The JobDJ class is used to write driver scripts for “distributed jobs”, which involve one or more subjobs independently carrying out different parts of a larger computation in parallel. JobDJ can submit individual jobs to a queueing system (like SLURM or UGE) or an explicit list of compute machines.

JobDJ is a workflow tool that makes it possible to run multiple, potentially simultaneous jobs. It manages launching and state of all subjobs. It also provides a mechanism to enforce dependencies between jobs.
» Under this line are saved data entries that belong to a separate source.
Nb2 0.00000 -0.00083 -0.00092
Nb3 0.00000 0.00150 -0.00171
Nb4 0.00000 -0.00115 -0.00112
Nb5 0.00000 0.00089 -0.00189
Nb6 0.00000 0.00229 -0.00189
Nb7 0.00000 0.02709 -0.01779
Nb8 0.00000 0.00344 -0.02032
Nb9 0.00000 -0.00151 -0.00386
Nb10 0.00000 -0.00447 -0.02817
Nb11 0.00000 0.00120 0.00266
Nb12 0.00000 0.00067 -0.00203
Nb13 0.00000 -0.00120 -0.00330
Nb14 0.00000 0.00103 -0.00236
Nb15 0.00000 0.00023 -0.00014
Nb16 0.00000 0.00017 0.00273
Nb17 0.00000 -0.00478 -0.02160
Nb18 0.00000 0.01267 -0.00818
Nb19 0.00000 0.00020 -0.00177
Nb20 0.00000 -0.00171 -0.00667
Pt1 0.00000 -0.00001 0.00028
Pt2 0.00000 0.00059 -0.00142
Pt3 0.00000 0.00009 0.00014
Pt4 0.00000 -0.00075 -0.04924
Pt5 0.00000 -0.00025 0.00136
Pt6 0.00000 -0.02810 0.16375
Pt7 0.00000 0.00072 0.00081
Pt8 0.00000 -0.00057 -0.00234
Pt9 0.00000 -0.00010 0.00015
Pt10 0.00000 -0.00151 -0.00330
Pt11 0.00000 0.00087 0.00158
Pt12 0.00000 -0.00477 0.00468
```

### The stretched cell

Its vectors, as rows in Å, are:

```
 4.6926   0.0000   0.0000
 0.0000   4.8249   0.0000
 0.0000   0.0000  29.8192
```

It returned this stress in GPa, positive in tension:

```
1.7683  0.0000  0.0000
0.0000  1.7511  0.0000
0.0000  0.0000  1.7738
```

So its pressure is -1.7640 GPa from the relaxed cell's -0.0004, at a volume +1.20% from it. The largest force left on an atom is 2.8 meV/Å. Its displaced cells returned these forces in eV/Å, with the shifts in Å:

```
at rest
Sr1 0.00000 -0.00051 0.00178
Sr2 0.00000 -0.00002 -0.00241
Sr3 0.00000 0.00051 0.00178
Sr4 0.00000 0.00002 -0.00241
Nb1 0.00000 0.00023 0.00221
Nb2 0.00000 -0.00002 -0.00023
Nb3 0.00000 0.00112 -0.00081
Nb4 0.00000 -0.00149 -0.00203
Nb5 0.00000 0.00109 0.00071
Nb6 0.00000 0.00065 0.00243
Nb7 0.00000 -0.00007 -0.00078
Nb8 0.00000 -0.00044 -0.00109
Nb9 0.00000 0.00225 -0.00171
Nb10 0.00000 0.00102 0.00027
Nb11 0.00000 -0.00023 0.00221
Nb12 0.00000 0.00002 -0.00023
Nb13 0.00000 -0.00112 -0.00081
Nb14 0.00000 0.00149 -0.00203
Nb15 0.00000 -0.00109 0.00071
Nb16 0.00000 -0.00065 0.00243
Nb17 0.00000 0.00007 -0.00078
Nb18 0.00000 0.00044 -0.00109
Nb19 0.00000 -0.00225 -0.00171
Nb20 0.00000 -0.00102 0.00027
Pt1 0.00000 0.00197 -0.00043
Pt2 0.00000 -0.00043 -0.00059
Pt3 0.00000 -0.00021 0.00031
Pt4 0.00000 0.00052 -0.00036
Pt5 0.00000 -0.00035 0.00111
Pt6 0.00000 -0.00119 0.00163
Pt7 0.00000 -0.00197 -0.00043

This document will only describe the most common use case for JobDJ, which is to run a number of independent subjobs under job control.

Usage

Logically, there are two steps to running a distributed job with JobDJ:

  1. specify the list of hosts on which subjobs will be run (normally handled automatically),

  2. define the subjobs, by specifying the command to use to start each one, and,

  3. let JobDJ run the jobs.

The Host List

The host list is defined when you create a JobDJ instance. If your script is running under job control, JobDJ will automatically use the host list specified on the commandline, unless you override that with an explicit host list, specified as a list of (host, max_jobs) tuples, where max_jobs is the maximum number of jobs to run at a time on each host.

The Subjobs

Add jobs to the JobDJ instance using the addJob() method. Jobs are defined as instances of a BaseJob subclass, such as JobControlJob. If you’re running job control jobs, you can just specify the command to start the job and a JobControlJob instance will be created for you.

Running the Subjobs

Run all jobs defined on a JobDJ instance using its run() method. This will then block until all subjobs have completed. If you want to take some action whenever a subjob’s status changes, you can pass status_change_callback to the run() method.

Examples

Basic Usage

In the simplest case, a driver script running under jobcontrol just needs to define one or more subjobs and call the JobDJ object’s run() method. JobDJ will run the jobs on the hosts specified on the command line. For example, you might write a driver script driver.py for running a set of Jaguar jobs like this:

import schrodinger.job import jobcontrol
import schrodinger.job import queue

jobdj = queue.JobDJ()
for infile in inputfiles:
    cmd = [‘jaguar’, ‘run’, infile]
    jobdj.addJob(cmd)
jobdj.run()